-------- Reading text

Key Takeaways
- Agents can demonstrate the Zestimate's shortcomings by showing the discrepancy between the sales price of a home formerly owned by Zilow CEO Spencer Rascoff and its Zestimates.
- Luxury home Zestimates are more likely to be off than others due to 'non-quantifiable facts.'
- Irregular lot sizes or proximity to 'arterial' roads can sometimes throw off Zestimates.
Zillow CEO Spencer Rascoff may have recently given real estate agents a gift they won’t soon forget: a sure-fire way to show that Zestimates can miss by a mile.
How? By selling a property for much less than its Zestimate.
On February 29, Rascoff sold a Seattle home for $1.05 million, 40 percent less than the Zestimate of $1.75 million shown on its property page a day later.
The gap between the Zestimate of Rascoff’s former property and its sales price has decreased only modestly since then.
Zillow readily acknowledges that Zestimates can be inaccurate, but some consumers can still take them at face value, causing headaches for agents.
Citing the chasm between the sales price of Rascoff’s former home and the property’s Zestimate may be one way for real estate professionals to show clients that Zestimates are, as Zillow says, only a conversation starter for pricing a home, not the final word on its value.
Philip Gray, a San Leandro, California-based appraiser, is taking this approach. Bringing up the Zestimate of the property Rascoff recently offloaded will help him deal with the frequent pushback he receives from homeowners “who think Zillow is the magic 8-ball,” he said.

----------------

Check statements (a), (b) and (c) against the Zestimate article. For each, reply yes or no according to whether it agrees with the article, and quote the deciding words exactly.
(a) Rascoff's Seattle home sold for more than its Zestimate.
(b) Zillow admits that Zestimates can be wrong.
(c) Philip Gray works as an appraiser based in San Leandro, California.

-------- Exercise data

11.34], [-5.71, -0.0, 11.32], [-2.86, -8.24, 12.51], [2.86, -8.24, 12.51], [-4.22, -0.86, 12.56], [-0.0, -8.17, 12.56], [-1.49, -0.86, 12.56], [-9.93, -0.86, 12.56], [-8.57, -3.22, 12.56], [-7.2, -0.86, 12.56], [-2.86, -1.65, 13.68], [-8.57, -1.65, 13.68], [1.36, -7.38, 14.79], [-2.86, -0.07, 14.79], [-4.22, -2.44, 14.79], [-7.2, -2.44, 14.79], [-8.57, -0.07, 14.79], [-9.93, -2.44, 14.79], [-11.42, -0.0, 14.84], [-5.71, -0.0, 14.84], [-5.71, -3.3, 16.01], [2.86, -8.24, 16.01], [-2.86, -1.65, 17.17], [-8.57, -1.65, 17.17], [4.35, -9.1, 17.22], [2.86, -6.52, 17.22], [-7.2, -4.16, 17.22], [-1.36, -9.1, 17.22], [-5.71, -1.58, 17.22], [1.36, -9.1, 17.22], [-11.42, -0.0, 18.34], [-5.71, -0.0, 18.34], [-10.06, -0.79, 19.45], [-8.57, -3.37, 19.45], [-1.36, -0.79, 19.45], [-4.35, -0.79, 19.45], [0.0, -8.31, 19.45], [-7.08, -0.79, 19.45], [-5.71, -3.3, 19.5], [2.86, -8.24, 19.5], [-2.87, -1.65, 20.62], [-8.58, -1.65, 20.67], [-5.66, -9.86, 21.86], [-0.07, -9.86, 21.76], [-7.11, -2.59, 22.1], [-2.85, -9.84, 21.82], [-4.35, -2.51, 21.87], [1.55, -7.35, 22.0], [2.82, -9.83, 21.83], [4.16, -7.39, 22.0], [-5.56, -3.21, 23.09], [2.85, -8.43, 23.01], [-1.46, -9.02, 23.97], [-5.61, -1.61, 24.07], [-6.73, -3.89, 24.8], [4.2, -9.1, 24.01], [2.91, -6.89, 24.79], [1.43, -9.05, 24.04], [-2.75, -1.59, 24.55], [-8.69, -1.64, 24.13], [-0.11, -9.81, 25.05], [-4.52, -4.81, 37.6], [-2.62, -5.91, 36.84], [-2.62, -3.71, 36.12], [-2.61, -5.91, 34.55], [-2.61, -3.71, 33.76], [-4.52, -4.81, 33.01], [-2.62, -3.71, 31.45], [-4.54, -4.82, 30.71], [-2.62, -5.89, 29.97], [-4.58, -4.82, 28.35], [-2.62, -5.88, 27.71], [-2.62, -3.67, 27.13], [-8.33, -4.81, 37.6], [-6.42, -5.91, 36.84], [-6.42, -3.71, 36.12], [-6.42, -5.91, 34.55], [-6.42, -3.71, 33.76], [-8.32, -4.81, 33.01], [-6.44, -3.72, 31.45], [-8.33, -4.81, 30.69], [-6.46, -5.9, 29.84], [-8.35, -4.82, 28.19], [-6.47, -5.92, 27.54], [-6.57, -3.8, 26.46], [-0.71, -4.81, 37.6], [1.19, -5.91, 36.84], [1.19, -3.71, 36.12], [1.19, -5.91, 34.55], [1.19, -3.71, 33.76], [-0.71, -4.81, 33.01], [1.2, -3.72, 31.44], [-0.7, -4.81, 30.7], [1.21, -5.9, 29.86], [-0.67, -4.79, 28.34], [1.18, -5.91, 27.57], [1.18, -3.81, 26.44], [-6.42, -1.51, 37.6], [-4.52, -2.61, 36.84], [-4.52, -0.41, 36.12], [-4.52, -2.61, 34.55], [-4.52, -0.42, 33.76], [-6.42, -1.52, 33.01], [-4.52, -0.42, 31.45], [-6.44, -1.53, 30.71], [-4.55, -2.63, 29.94], [-6.47, -1.56, 28.35], [-4.59, -2.65, 27.68], [-4.48, -0.43, 27.13], [-10.23, -1.51, 37.6], [-8.33, -2.61, 36.84], [-8.33, -0.41, 36.12], [-8.32, -2.61, 34.55], [-8.32, -0.42, 33.76], [-10.23, -1.52, 33.01], [-8.33, -0.42, 31.45], [-10.21, -1.52, 30.7], [-8.34, -2.65, 29.84], [-10.2, -1.52, 28.33], [-8.36, -2.64, 27.54], [-8.31, -0.38, 27.02], [-2.62, -1.51, 37.6], [-0.71, -2.61, 36.84], [-0.71, -0.41, 36.12], [-0.71, -2.61, 34.55], [-0.71, -0.42, 33.76], [-2.61, -1.52, 33.01], [-0.71, -0.41, 31.44], [-2.61, -1.51, 30.69], [-0.68, -2.62, 29.91], [-2.59, -1.5, 28.38], [-0.66, -2.59, 27.63], [-0.65, -0.37, 26.96], [-2.62, -8.1, 37.6], [-0.71, -9.2, 36.84], [-0.71, -7.01, 36.12], [-0.71, -9.21, 34.55], [-0.71, -7.01, 33.76], [-2.61, -8.11, 33.01], [-0.7, -7.0, 31.45], [-2.61, -8.11, 30.72], [-0.7, -9.22, 29.97], [-2.6, -8.09, 28.42], [-0.69, -9.22, 27.71], [-0.76, -7.03, 27.04], [-6.42, -8.1, 37.6], [-4.52, -9.2, 36.84], [-4.52, -7.01, 36.12], [-4.52, -9.21, 34.55], [-4.52, -7.01, 33.76], [-6.42, -8.11, 33.01], [-4.53, -7.01, 31.45], [-6.42, -8.09, 30.7], [-4.53, -9.21, 29.96], [-6.41, -8.08, 28.34], [-4.48, -9.18, 27.72], [-4.48, -7.01, 27.02], [1.19, -8.1, 37.6], [3.09, -9.2, 36.84], [3.09, -7.01, 36.12], [3.1, -9.21, 34.55], [3.1, -7.01, 33.76], [1.19, -8.11, 33.01], [3.1, -7.0, 31.44], [1.2, -8.1, 30.7], [3.11, -9.18, 29.91], [1.23, -8.08, 28.34], [3.14, -9.17, 27.63], [3.0, -6.96, 26.44]], "relaxed_positions_A": [[-0.0, -6.6, 7.2], [-8.43, -4.87, 7.85], [-3.0, -5.03, 7.97], [-4.2, -7.46, 7.98], [-5.71, -4.86, 7.98], [-1.51, -7.47, 7.82], [-1.34, -2.52, 7.77], [-0.0, -4.84, 7.77], [1.35, -2.52, 7.92], [-5.75, -3.32, 8.98], [0.04, -3.28, 8.94], [-4.31, -4.06, 10.13], [-2.81, -6.65, 10.13], [-4.23, -9.04, 10.15], [1.35, -4.12, 10.07], [-0.04, -1.72, 10.07], [-1.38, -4.1, 10.05], [-0.02, -6.61, 10.29], [-5.7, -6.59, 10.13], [-8.56, -4.94, 11.34], [-2.86, -4.95, 11.32], [-5.71, -3.3, 12.51], [0.0, -3.3, 12.51], [-1.36, -5.81, 12.56], [-2.86, -3.22, 12.56], [1.36, -5.81, 12.56], [-7.08, -5.81, 12.56], [-5.71, -8.17, 12.56], [-4.35, -5.81, 12.56], [0.0, -6.59, 13.68], [-5.71, -6.59, 13.68], [-1.49, -2.44, 14.79], [0.0, -5.02, 14.79], [-1.36, -7.38, 14.79], [-4.35, -7.38, 14.79], [-5.71, -5.02, 14.79], [-7.08, -7.38, 14.79], [-8.57, -4.95, 14.84], [-2.86, -4.95, 14.84], [-2.86, -8.24, 16.01], [0.0, -3.3, 16.01], [0.0, -6.59, 17.17], [-5.71, -6.59, 17.17], [1.49, -4.16, 17.22], [0.0, -1.58, 17.22], [-4.35, -9.1, 17.22], [-4.22, -4.16, 17.22], [-2.86, -6.52, 17.22], [-1.49, -4.16, 17.22], [-8.57, -4.95, 18.34], [-2.86, -4.95, 18.34], [-7.2, -5.73, 19.45], [-5.71, -8.31, 19.45], [1.49, -5.73, 19.45], [-1.49, -5.73, 19.45], [-2.86, -3.37, 19.45], [-4.22, -5.73, 19.45], [-2.86, -8.24, 19.5], [0.0, -3.3, 19.5], [0.02, -6.58, 20.69], [-5.73, -6.6, 20.7], [-8.56, -4.94, 21.87], [-2.86, -5.01, 21.77], [-4.23, -7.44, 21.8], [-5.81, -4.87, 22.06], [-1.47, -7.44, 21.79], [-1.4, -2.54, 21.85], [0.11, -4.87, 21.97], [1.39, -2.6, 21.98], [-2.87, -8.25, 22.98], [-0.14, -3.22, 23.03], [-4.21, -4.07, 24.04], [-2.83, -6.65, 23.97], [-4.19, -9.01, 23.96], [1.2, -3.93, 24.7], [-0.07, -1.69, 23.99], [-1.42, -4.14, 24.03], [0.09, -6.54, 24.04], [-5.76, -6.73, 24.12], [-2.85, -5.08, 25.04], [-2.86, -1.65, 7.2], [-5.58, -9.82, 7.85], [-5.85, -0.08, 7.97], [-7.06, -2.51, 7.98], [-2.85, -9.8, 7.98], [-4.36, -2.52, 7.82], [1.51, -7.47, 7.77], [2.85, -9.79, 7.77], [4.2, -7.46, 7.92], [-2.89, -8.26, 8.98], [2.89, -8.22, 8.94], [-1.45, -9.01, 10.13], [-5.67, -1.7, 10.13], [-7.08, -4.09, 10.15], [4.21, -9.07, 10.07], [2.82, -6.67, 10.07], [1.47, -9.04, 10.05], [-2.87, -1.66, 10.29], [-8.56, -1.64, 10.13], [-5.71, -9.89, 11.34], [-5.71, -0.0, 11.32], [-2.86, -8.24, 12.51], [2.86, -8.24, 12.51], [-4.22, -0.86, 12.56], [0.0, -8.17, 12.56], [-1.49, -0.86, 12.56], [-9.93, -0.86, 12.56], [-8.57, -3.22, 12.56], [-7.2, -0.86, 12.56], [-2.86, -1.65, 13.68], [-8.57, -1.65, 13.68], [1.36, -7.38, 14.79], [-2.86, -0.07, 14.79], [-4.22, -2.44, 14.79], [-7.2, -2.44, 14.79], [-8.57, -0.07, 14.79], [-9.93, -2.44, 14.79], [-11.42, 0.0, 14.84], [-5.71, 0.0, 14.84], [-5.71, -3.3, 16.01], [2.86, -8.24, 16.01], [-2.86, -1.65, 17.17], [-8.57, -1.65, 17.17], [4.35, -9.1, 17.22], [2.86, -6.52, 17.22], [-7.2, -4.16, 17.22], [-1.36, -9.1, 17.22], [-5.71, -1.58, 17.22], [1.36, -9.1, 17.22], [-11.42, 0.0, 18.34], [-5.71, 0.0, 18.34], [-10.06, -0.79, 19.45], [-8.57, -3.37, 19.45], [-1.36, -0.79, 19.45], [-4.35, -0.79, 19.45], [0.0, -8.31, 19.45], [-7.08, -0.79, 19.45], [-5.71, -3.3, 19.5], [2.86, -8.24, 19.5], [-2.87, -1.66, 20.65], [-8.58, -1.66, 20.7], [-5.66, -9.87, 21.86], [-0.06, -9.86, 21.77], [-7.12, -2.6, 22.06], [-2.84, -9.83, 21.8], [-4.36, -2.52, 21.87], [1.55, -7.36, 21.97], [2.81, -9.83, 21.85], [4.15, -7.39, 21.98], [-5.59, -3.23, 23.09], [2.85, -8.4, 23.03], [-1.46, -9.02, 23.97], [-5.63, -1.62, 24.04], [-6.75, -3.9, 24.72], [4.21, -9.11, 23.99], [2.91, -6.9, 24.7], [1.41, -9.05, 24.03], [-2.76, -1.6, 24.5], [-8.71, -1.62, 24.12], [-0.11, -9.83, 25.04], [-4.54, -4.77, 37.6], [-2.64, -5.87, 36.84], [-2.64, -3.67, 36.12], [-2.63, -5.87, 34.55], [-2.63, -3.68, 33.76], [-4.54, -4.78, 33.01], [-2.61, -3.69, 31.44], [-4.54, -4.8, 30.69], [-2.61, -5.88, 29.97], [-4.58, -4.8, 28.32], [-2.59, -5.87, 27.72], [-2.59, -3.66, 27.14], [-8.35, -4.77, 37.6], [-6.44, -5.87, 36.84], [-6.44, -3.67, 36.12], [-6.44, -5.87, 34.55], [-6.44, -3.68, 33.76], [-8.34, -4.78, 33.01], [-6.44, -3.7, 31.45], [-8.32, -4.79, 30.66], [-6.45, -5.88, 29.8], [-8.33, -4.81, 28.17], [-6.46, -5.9, 27.47], [-6.58, -3.8, 26.4], [-0.73, -4.77, 37.6], [1.17, -5.87, 36.84], [1.17, -3.67, 36.12], [1.18, -5.87, 34.55], [1.17, -3.68, 33.76], [-0.73, -4.78, 33.01], [1.21, -3.69, 31.44], [-0.69, -4.79, 30.68], [1.23, -5.88, 29.82], [-0.62, -4.77, 28.31], [1.22, -5.9, 27.51], [1.2, -3.81, 26.39], [-6.44, -1.47, 37.6], [-4.54, -2.57, 36.84], [-4.54, -0.37, 36.12], [-4.53, -2.58, 34.55], [-4.54, -0.38, 33.76], [-6.44, -1.48, 33.01], [-4.51, -0.4, 31.44], [-6.44, -1.51, 30.69], [-4.54, -2.61, 29.91], [-6.44, -1.58, 28.32], [-4.55, -2.63, 27.65], [-4.47, -0.41, 27.14], [-10.25, -1.47, 37.6], [-8.35, -2.57, 36.84], [-8.35, -0.37, 36.12], [-8.34, -2.58, 34.55], [-8.34, -0.38, 33.76], [-10.25, -1.48, 33.01], [-8.32, -0.4, 31.46], [-10.2, -1.5, 30.68], [-8.33, -2.64, 29.8], [-10.18, -1.53, 28.3], [-8.34, -2.65, 27.47], [-8.28, -0.37, 27.03], [-2.64, -1.47, 37.6], [-0.73, -2.57, 36.84], [-0.73, -0.37, 36.12], [-0.73, -2.58, 34.55], [-0.73, -0.38, 33.76], [-2.63, -1.48, 33.01], [-0.7, -0.39, 31.44], [-2.6, -1.5, 30.67], [-0.66, -2.6, 29.88], [-2.55, -1.48, 28.35], [-0.63, -2.58, 27.59], [-0.62, -0.36, 26.94], [-2.64, -8.06, 37.6], [-0.73, -9.16, 36.84], [-0.73, -6.97, 36.12], [-0.73, -9.17, 34.55], [-0.73, -6.97, 33.76], [-2.63, -8.07, 33.01], [-0.69, -6.98, 31.45], [-2.6, -8.09, 30.72], [-0.69, -9.2, 29.97], [-2.57, -8.09, 28.4], [-0.67, -9.21, 27.72], [-0.74, -7.02, 27.04], [-6.44, -8.06, 37.6], [-4.54, -9.16, 36.84], [-4.54, -6.97, 36.12], [-4.53, -9.17, 34.55], [-4.54, -6.97, 33.76], [-6.44, -8.07, 33.01], [-4.52, -6.99, 31.46], [-6.4, -8.07, 30.68], [-4.51, -9.19, 29.94], [-6.4, -8.06, 28.3], [-4.46, -9.17, 27.69], [-4.46, -6.99, 27.02], [1.17, -8.06, 37.6], [3.07, -9.16, 36.84], [3.08, -6.97, 36.12], [3.08, -9.17, 34.55], [3.08, -6.97, 33.76], [1.17, -8.07, 33.01], [3.11, -6.98, 31.44], [1.21, -8.08, 30.68], [3.12, -9.15, 29.88], [1.27, -8.05, 28.31], [3.17, -9.15, 27.59], [3.02, -6.95, 26.39]], "largest_force_eV_per_A": 0.055}, "notes_on_the_results": {"warnings": ["Ba₂MgWO₆'s bare levels, and so the dipole, are those of its partly filled plane, and may be far from a real surface's. So may the line-up, where the crystals hardly bond."]}, "run_times": ["structure search with the learned potential PET-MAD and D3 (268 atoms): 627 s on 16 vCPUs (Intel Xeon).", "r²SCAN+rVV10 potentials and edges of a bulk crystal in our DFT code (10 atoms): 14 s on 16 vCPUs (AMD EPYC).", "HSE06 band edges of a bulk crystal in our DFT code (10 atoms): 14 s on 16 vCPUs (AMD EPYC).", "r²SCAN+rVV10 relaxation of a slab in our DFT code, 3 runs (108 to 268 atoms): 76 to 2,002 s each on 16 vCPUs (AMD EPYC, Intel Xeon).", "r²SCAN+rVV10 single point of a slab in our DFT code (268 atoms): 424 s on 60 vCPUs (Intel Xeon).", "r²SCAN+rVV10 single point of a slab in our DFT code, 2 runs (108 to 160 atoms): 129 to 251 s each on 16 vCPUs (AMD EPYC)."]}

----------------

Response.
(a) No: "40 percent less than the Zestimate of $1.75 million"
(b) Yes: "Zillow readily acknowledges that Zestimates can be inaccurate"
(c) Yes: "Philip Gray, a San Leandro, California-based appraiser"